CMHC is slowly exiting the insurance market… with Canadian mortgage rates remaining at all-time lows and no visible slow down for the real estate market, CMHC is reducing its risk exposure to the mortgage market.
CMHC announced on Friday that it will be eliminating 2 of it’s programs for insured mortgages:
- The self-employed “Stated Income” (where income cannot be verified via Notices of Assessment for the last 2 years), and
- Second Home Mortgage (Properties that are not primary residence and are not used as a rental, ie. Vacation Home)
The new changes go into effect on May 29th, any applications submitted after this date will no longer be reviewed under those 2 programs.

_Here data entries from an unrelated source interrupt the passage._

Simulation summary

As measured, CuInSe2 (I-42d) has a volume of 24.30 Å³/atom (293 K, diffraction). When chalcopyrite CuInSe2 in #122 is calculated with GGA-PBE, the cell volume per atom is 25.5 Å3/atom.
When the (010) surface of YCN in C2/m (5.6 Å film) is calculated with HSE, the calculated band gap Eg is 0.96 eV.
When a neutral N vacancy (VN) (site 1 of 8) in GeSi5N8 in #6 (supercell size: 28 atoms) is calculated with GGA-PBEsol, the avg. 1NN radial relaxation around the defect (+ outward, − inward) is -0.088 Å and the max. displacement of host atoms is 0.205 Å.
We ran GGA-PBE on KInSn in #216 and found that its D(E) averaged from about 0.4 eV below to about 0.4 eV above EF is 0.171 states/eV per atom.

Computed values

Task: estimate the full matrix elements in PBEsol, on HSE06's bands result for spinel magnesium thioindate.
Answer: hole mobility from full matrix elements 4 cm²/(V s)

Q: What does full matrix elements in PBEsol, on HSE06's bands give for RbNaTa2O6 [P4/mmm]?
A: The hole mobility from full matrix elements is 5.3 cm²/(V s).

Q: What does full matrix elements in PBEsol, on HSE06's bands give for ordered CuIn₀.₅Al₀.₅S₂ [I4̄]?
A: The hole mobility from full matrix elements is 25 cm²/(V s).

Task: estimate the full matrix elements in PBEsol, on HSE06's bands result for Al₂Te₃ (aluminium telluride) [Cc] (carriers: holes).
Answer: hole mobility from full matrix elements 100 cm²/(V s)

Computed values

According to time-dependent LDA, Ca4 Mn1 O5 (C2/m) has an energy of the dominant peak in the electron energy-loss spectrum from time-dependent DFT of 36.7 eV.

RPBE run on B substituting for Si at the (112)[1-10] symmetric tilt grain boundary in C11b MoSi2, one solute atom per 0.82 nm² (remark: not checked against measurements; the solute relaxes over 1 Å off that site) finished: minimum segregation energy over all sites, relative to a substitutional site in bulk MoSi2 (negative if bound) = -1.26 eV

DFT results

[r2SCAN meta-GGA] monoclinic Ag₂Cu₃Al [No. 10], (110) surface, 9.4-Å-thick slab: electron work function = 4.5 eV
Calculated properties

Ir4PtAl5 (P4/mmm) / r²SCAN+SOC / near-Fermi-level density of states (DOS, window half-width ≈ 0.2 eV): 0.169 states/eV per atom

Formula & System & Method & Remark & Result \\
\hline
low-density amorphous InGaZnO₄ (5.24 g/cm³) & In atom (bonded to 5 O; to 4 O without the defect; 3.87 Å from the defect) at interstitial H (charge -1; as a hydroxyl; nearest metals Zn at 2.5 Å, In at 2.5 Å, In at 2.6 Å, Zn at 2.6 Å and In at 3.6 Å) & LAK on r2SCAN geometries & such values missed their lab check, which had only other elements; a learned potential made the glass; metals trap two of the electrons, and in HSE06 such forms are almost never as stable as charge +1; includes a lasting rearrangement of the glass & ¹¹⁵In nuclear quadrupole coupling constant (C_Q) -174 MHz \\
monoclinic (P21/c) Hf0.5Zr0.5O2 with Sc on 6.25% of the cation sites and F on 3.12% of the anion sites & stress-free, one quasi-random Hf15Zr15Sc2O62F2 cell & r2SCAN & not checked against measurements & calculated band gap (counting any defect levels) 4.3 eV \\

Calculated properties

Calculations on Ga substituting for Zn in Pd2AgZn (P4/mmm) (25% Ga) with hybrid DFT (HSE06) yield a mean density of states in a window of roughly ±0.4 eV centred on EF of 0.213 states/eV per atom. Calculations on Al2 As1 Ga4 N3 P2 (R3) with hybrid DFT (HSE06) yield a mean density of states in a window of roughly ±0.4 eV centred on EF of 0.047 states/eV per atom. Calculations on Ga1 In3 P2 Sb2 (Pm) with r2SCAN+D3(BJ)+SOC yield a mean density of states in a window of roughly ±0.4 eV centred on EF of 0.076 states/eV per atom. With hybrid DFT (HSE06), we obtain for a neutral Ga vacancy (next to 2 Cu and 3 Ga) in SrCuGa6 (P4/mmm) (32-atom cell) a mean density of states in a window of roughly ±0.4 eV centred on EF of 0.240 states/eV per atom. With r2SCAN+D3(BJ)-ATM, we obtain for a neutral Ru-on-Pt antisite defect (Ru_Pt) (next to 8 Pt and 4 Ru) in Pt3 Ru4 (I4/mmm) (calculated in a cell of 35 atoms) a mean density of states in a window of roughly ±0.4 eV centred on EF of 0.902 states/eV per atom. With hybrid DFT (HSE06), we obtain for La2IrRhAu (Pm) a mean density of states in a window of roughly ±0.4 eV centred on EF of 0.485 states/eV per atom and a formation energy referenced to the Cmmm phases of La2Rh2Au and La2Ir2Au of 8.019 meV per atom. Calculations on a neutral Se-on-C antisite in Hf4AlC2Se (P-6m2) (32-atom cell) with hybrid DFT (HSE06) yield a mean density of states in a window of roughly ±0.4 eV centred on EF of 0.219 states/eV per atom. Calculations on Hf2Nb2Ta3TiC8 (P1) with HSE12+SOC yield a mean density of states in a window of roughly ±0.4 eV centred on EF of 0.232 states/eV per atom.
{"compound": "MnPd10", "space_group": "C2/m", "system": "(001) surface, 5.9 Å film", "method": "GAM", "density of states within about 0.2 eV of the Fermi level [states/eV per atom]": 1.403, "spin polarisation near the Fermi level [%]": -9.07, "largest spin moment on one atom [μB]": 4.079}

So what options are still available for self-employed individuals who cannot provide proof of income?
- Major lenders that use the other 2 insurers, Genworth and Canada Guaranty, assuming they will keep their programs open.
- Self-Ensured Lenders
- Private Lenders that can finance up to 85% LTV (15% down-payment)
Lastly, any individual who purchased a primary residence and was insured via CMHC will not be able to co-sign, or obtain another mortgage under CMHC. Exceptions being rental properties and bulk insured mortgages (mortgages with more than 20% down).
According to CMHC these 2 programs only account for 3% of its unit volume, but this appears to be first of many changes to come as CMHC is looking to reduce government involvement in the mortgage market and at the same time continue “slow down” the Canadian real estate market.